May a woman be a leader in the Orthodox Jewish community?

“I fully believe that the Halacha [Jewish law] has to respond actively and positively to the burning challenges of the times, and, in our days, high on these priorities is the status of women."

WOMEN PRAY at a synagogue in Jerusalem’s Nahlaot neighborhood (photo credit: HADAS PARUSH/FLASH90)
WOMEN PRAY at a synagogue in Jerusalem’s Nahlaot neighborhood
(photo credit: HADAS PARUSH/FLASH90)
Rabbi Prof. Daniel Sperber is a champion of the emergence of highly-educated women taking on leadership roles in the Orthodox Jewish community today. In the acknowledgment section of his newest book, Rabba, Maharat, Rabbanit, Rebbetzin, Sperber explains why he supports this change in Jewish life.
“I am not a feminist, but rather a halachist,” he claims. “I fully believe that the Halacha [Jewish law] has to respond actively and positively to the burning challenges of the times, and, in our days, high on these priorities is the status of women in Judaism.”
True to Sperber’s self-definition as a halachist, this book is a dense halachic work, written for students and scholars of Jewish law. In the first 100 heavily footnoted pages, he presents both the arguments of his Orthodox rabbinic colleagues that oppose the trend of women in halachic leadership and his response to each argument, supporting his conclusions using halachic texts.

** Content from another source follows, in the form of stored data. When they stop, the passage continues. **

Relaxed structures: Cmcm Pd3S(001) on P63mc AlN(11-20)

4 cells of Pd3S(001) on 3 of AlN(11-20), with [010] along [1-100]; the film is strained by +1.2% and +0.3% in the plane and −1.5% along its normal. The learned potential PET-MAD placed the film on the substrate, for up to three pairs of terminations. DFT then relaxed up to 6 Å on each side of the interface, with the rest of the substrate held and the rest of the film rigid, and the same atoms of each slab alone.

The strained slab of Cmcm Pd3S(001) alone (48 Pd and 16 S atoms), relaxed in r2SCAN+rVV10:
64
Lattice="0 5.3721 0 -14.9154 0 0 0 0 24" pbc="T T F"
Pd -12.315 0.32 6.719
Pd -4.819 0.298 6.719
Pd -10.744 3.083 6.721
Pd -3.262 3.103 6.72
S -9.587 1.167 7.291
S -2.14 1.163 7.283
S -13.582 3.853 7.292
S -6.126 3.858 7.294
Pd -14.838 1.84 7.505
Pd -7.375 1.84 7.511
Pd -8.325 4.524 7.515
Pd -0.864 4.527 7.512
Pd -12.399 2.422 8.667
Pd -4.93 2.425 8.653
Pd -10.726 5.114 8.725
Pd -3.255 5.112 8.742
Pd -2.101 2.546 9.209
Pd -9.561 2.554 9.209
Pd -13.589 5.255 9.195
Pd -6.127 5.261 9.191
S -13.447 1.647 10.761
S -5.988 1.649 10.758
S -9.681 4.334 10.775
S -2.22 4.33 10.777
Pd -8.274 0.796 10.906
Pd -0.817 0.793 10.911
Pd -14.86 3.478 10.893
Pd -7.402 3.482 10.889
Pd -11.951 3.671 11.025
Pd -4.495 3.671 11.02
Pd -11.195 0.987 11.057
Pd -3.74 0.988 11.064
Pd -13.432 0.056 12.452
Pd -5.974 0.056 12.452
Pd -9.703 2.742 12.452
Pd -2.246 2.742 12.452
S -9.709 1.035 13.973
S -2.251 1.035 13.973
Pd -14.889 1.923 14.002
Pd -11.977 1.926 14.007
Pd -7.431 1.923 14.002
Pd -4.519 1.926 14.007
S -13.438 3.721 13.973
S -5.98 3.721 13.973
Pd -11.16 4.609 14.002
Pd -8.248 4.612 14.007
Pd -3.702 4.609 14.002
Pd -0.791 4.612 14.007
Pd -13.433 0.004 15.547
Pd -5.975 0.004 15.547
Pd -9.704 2.691 15.547
Pd -2.246 2.691 15.547
Pd -11.147 0.713 16.91
Pd -8.266 0.713 16.907
Pd -3.689 0.713 16.91
Pd -0.808 0.713 16.907
Pd -14.875 3.399 16.91
Pd -11.995 3.399 16.907
Pd -7.418 3.399 16.91
Pd -4.537 3.399 16.907
S -13.433 1.613 17.205
S -5.975 1.613 17.205
S -9.704 4.299 17.205
S -2.246 4.299 17.205

The interface (72 Al, 72 N, 48 Pd and 16 S atoms), relaxed in r2SCAN+rVV10:
208
Lattice="0 5.3721 0 -14.9154 0 0 0 0 43.2" pbc="T T F"
N -11.808 0.896 6.676
N -6.837 0.896 6.676
N -1.865 0.896 6.676
N -14.293 4.478 6.677
N -9.321 4.478 6.677
N -4.349 4.478 6.677
Al -10.046 0.734 6.847
Al -5.074 0.734 6.847
Al -0.102 0.734 6.847
Al -12.53 4.64 6.844
Al -7.559 4.64 6.844
Al -2.587 4.64 6.844
N -14.324 1.79 8.196
Al -12.428 1.804 8.159
N -9.353 1.79 8.196
Al -7.456 1.804 8.159
N -4.381 1.79 8.196
Al -2.484 1.804 8.159
N -11.838 3.582 8.194
Al -9.943 3.568 8.158
N -6.867 3.582 8.194
Al -4.971 3.568 8.158
N -1.895 3.582 8.194
Al 0.001 3.568 8.158
N -11.853 0.905 9.752
Al -9.953 0.891 9.771
N -6.881 0.905 9.752
Al -4.981 0.891 9.771
N -1.909 0.905 9.752
Al -0.009 0.891 9.771
N -14.338 4.468 9.751
Al -12.438 4.482 9.77
N -9.366 4.468 9.751
Al -7.466 4.482 9.77
N -4.395 4.468 9.751
Al -2.494 4.482 9.77
N -14.333 1.79 11.304
Al -12.438 1.794 11.306
N -9.361 1.79 11.304
Al -7.466 1.794 11.306
N -4.39 1.79 11.304
Al -2.494 1.794 11.306
N -11.848 3.582 11.303
Al -9.952 3.579 11.306
N -6.876 3.582 11.303
Al -4.98 3.579 11.306
N -1.904 3.582 11.303
Al -0.009 3.579 11.306
N -11.849 0.895 12.852
Al -9.952 0.895 12.852
N -6.878 0.895 12.852
Al -4.98 0.895 12.852
N -1.906 0.895 12.852
Al -0.008 0.895 12.852
N -14.335 4.477 12.852
Al -12.438 4.477 12.852
N -9.364 4.477 12.852
Al -7.466 4.477 12.852
N -4.392 4.477 12.852
Al -2.494 4.477 12.852
N -14.335 1.791 14.403
Al -12.438 1.791 14.403
N -9.364 1.791 14.403
Al -7.466 1.791 14.403
N -4.392 1.791 14.403
Al -2.494 1.791 14.403
N -11.849 3.581 14.403
Al -9.952 3.581 14.403
N -6.878 3.581 14.403
Al -4.98 3.581 14.403
N -1.906 3.581 14.403
Al -0.008 3.581 14.403
N -11.849 0.895 15.954
Al -9.952 0.895 15.954
N -6.878 0.895 15.954
Al -4.98 0.895 15.954
N -1.906 0.895 15.954
Al -0.008 0.895 15.954
N -14.335 4.477 15.954
Al -12.438 4.477 15.954
N -9.364 4.477 15.954
Al -7.466 4.477 15.954
N -4.392 4.477 15.954
Al -2.494 4.477 15.954
N -14.335 1.791 17.505
Al -12.438 1.791 17.505
N -9.364 1.791 17.505
Al -7.466 1.791 17.505
N -4.392 1.791 17.505
Al -2.494 1.791 17.505
N -11.849 3.581 17.505
Al -9.952 3.581 17.505
N -6.878 3.581 17.505
Al -4.98 3.581 17.505
N -1.906 3.581 17.505
Al -0.008 3.581 17.505
N -4.392 4.478 19.044
N -11.844 0.899 19.066
Al -9.949 0.889 19.062
N -6.888 0.89 19.063
Al -4.988 0.892 19.05
N -1.903 0.905 19.052
Al -0.006 0.901 19.054
N -14.33 4.483 19.058
Al -12.433 4.477 19.069
N -9.369 4.465 19.066
Al -7.471 4.47 19.061
Al -2.493 4.488 19.05
N -14.322 1.808 20.59
Al -12.431 1.793 20.622
N -9.371 1.762 20.633
Al -7.467 1.777 20.628
N -4.401 1.79 20.583
Al -2.507 1.821 20.588
N -11.848 3.591 20.638
Al -9.949 3.56 20.617
N -6.886 3.572 20.609
Al -4.988 3.573 20.584
N -1.897 3.604 20.599
Al -0.003 3.594 20.613
N -1.895 0.936 22.124
Al -0.025 0.925 22.134
N -4.377 4.486 22.107
Al -2.5 4.535 22.132
Al -9.971 0.842 22.194
N -11.866 0.892 22.205
N -6.854 0.877 22.188
Al -4.955 0.888 22.17
N -9.331 4.447 22.181
N -14.336 4.514 22.176
Al -12.444 4.483 22.221
Al -7.433 4.47 22.188
N -4.29 1.786 23.617
N -14.401 1.902 23.615
Al -9.949 3.446 23.61
N -6.753 3.51 23.63
Al -4.916 3.477 23.59
N -9.31 1.73 23.667
Al -12.548 1.848 23.688
Al -7.462 1.8 23.698
Al -2.484 1.883 23.654
N -11.783 3.521 23.687
N -1.945 3.687 23.695
Al -0.092 3.652 23.703
Pd -3.187 4.776 25.141
Pd -0.606 0.944 25.189
Pd -6.362 4.434 25.584
S -12.325 0.76 25.713
Pd -10.085 1.515 25.83
Pd -11.002 4.186 25.816
S -8.694 3.458 25.91
Pd -13.852 4.343 25.901
Pd -7.348 1.551 26.203
Pd -2.747 2.211 26.348
S -4.733 0.451 26.424
S -0.483 2.838 26.58
Pd -1.45 4.806 27.319
Pd -12.665 2.315 27.374
Pd -5.193 2.467 27.441
Pd -8.888 5.007 27.508
Pd -3.777 0.273 28.622
Pd -14.169 0.295 28.941
Pd -11.251 0.439 28.925
Pd -10.425 3.102 28.929
Pd -6.709 0.426 29.045
S -1.514 1.129 28.997
Pd -0.046 2.984 28.959
Pd -7.518 3.077 29.016
S -12.621 3.921 29.023
S -9.005 1.275 29.081
Pd -2.955 2.997 29.117
S -5.318 3.959 29.11
Pd -12.724 2.198 30.558
Pd -5.267 2.198 30.558
Pd -8.995 4.884 30.558
Pd -1.538 4.884 30.558
S -12.73 0.494 32.092
S -5.272 0.494 32.092
Pd -10.456 1.385 32.086
Pd -7.536 1.388 32.089
Pd -2.999 1.385 32.086
Pd -0.079 1.388 32.089
S -9.001 3.18 32.092
S -1.543 3.18 32.092
Pd -14.185 4.071 32.086
Pd -11.265 4.074 32.089
Pd -6.728 4.071 32.086
Pd -3.807 4.074 32.089
Pd -12.724 2.192 33.637
Pd -5.266 2.192 33.637
Pd -8.995 4.878 33.637
Pd -1.537 4.878 33.637
Pd -14.187 0.25 35.121
Pd -11.264 0.246 35.116
Pd -6.729 0.25 35.121
Pd -3.806 0.246 35.116
Pd -10.458 2.936 35.121
Pd -7.535 2.932 35.116
Pd -3.001 2.936 35.121
Pd -0.077 2.932 35.116
S -9 1.179 35.277
S -1.542 1.179 35.277
S -12.729 3.865 35.277
S -5.271 3.865 35.277
Pd -12.723 2.044 36.558
Pd -5.265 2.044 36.558
Pd -8.994 4.73 36.558
Pd -1.537 4.73 36.558

The strained slab of Cmcm Pd3S(001) alone (48 Pd and 16 S atoms), relaxed in r2SCAN+rVV10:
64
Lattice="0 5.3721 0 -14.9154 0 0 0 0 24" pbc="T T F"
S -12.797 0.771 6.551
S -5.339 0.771 6.551
S -9.068 3.458 6.551
S -1.611 3.457 6.551
Pd -10.495 1.666 6.967
Pd -7.641 1.666 6.967
Pd -3.038 1.665 6.966
Pd -0.183 1.666 6.967
Pd -14.224 4.351 6.967
Pd -11.37 4.352 6.967
Pd -6.766 4.352 6.967
Pd -3.912 4.351 6.966
Pd -12.798 2.347 8.27
Pd -5.34 2.347 8.27
Pd -9.069 5.033 8.27
Pd -1.611 5.033 8.27
Pd -14.252 0.43 9.769
Pd -11.345 0.43 9.77
Pd -6.794 0.43 9.769
Pd -3.887 0.43 9.77
Pd -10.523 3.116 9.769
Pd -7.616 3.116 9.77
Pd -3.065 3.116 9.769
Pd -0.158 3.116 9.77
S -9.069 1.284 9.879
S -1.611 1.284 9.879
S -12.798 3.97 9.879
S -5.34 3.97 9.879
Pd -12.799 2.241 11.379
Pd -5.342 2.241 11.379
Pd -9.07 4.927 11.379
Pd -1.613 4.927 11.379
S -12.805 0.537 12.913
S -5.347 0.537 12.913
Pd -10.531 1.428 12.908
Pd -7.611 1.431 12.91
Pd -3.074 1.428 12.908
Pd -0.154 1.431 12.91
S -9.076 3.223 12.913
S -1.618 3.223 12.913
Pd -14.26 4.114 12.908
Pd -11.34 4.117 12.91
Pd -6.803 4.114 12.908
Pd -3.882 4.117 12.91
Pd -12.799 2.235 14.458
Pd -5.341 2.235 14.458
Pd -9.07 4.921 14.458
Pd -1.612 4.921 14.458
Pd -14.262 0.293 15.942
Pd -11.339 0.289 15.938
Pd -6.804 0.293 15.942
Pd -3.881 0.289 15.938
Pd -10.533 2.979 15.942
Pd -7.61 2.975 15.938
Pd -3.076 2.979 15.942
Pd -0.152 2.975 15.938
S -9.075 1.222 16.099
S -1.617 1.222 16.099
S -12.804 3.908 16.099
S -5.346 3.908 16.099
Pd -12.798 2.087 17.379
Pd -5.34 2.087 17.379
Pd -9.069 4.773 17.379
Pd -1.611 4.773 17.379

He addresses separately the issues of women in rabbinic positions and women, more generally, in positions of communal authority such as in financial, political, legal or administrative roles. In his conclusion, Sperber plainly states, “I have tried to demonstrate that a careful study of the relevant sources leads us to the conclusion that there is no halachic impediment to a woman’s appointment to a leadership position.”
Aware that, for all his support, he writes from a male perspective, Sperber includes a scholarly afterword, solicited especially for this volume from Rabbanit Dr. Michal Tikochinsky.
Tikochinsky serves as the director of Beit Morasha’s Moshe Green Beit Midrash for Women’s Leadership and the Women’s Halacha Program. In that role, she oversees women who are advanced Torah scholars as they prepare for the same high-level tests required of orthodox male rabbinical candidates in Israel.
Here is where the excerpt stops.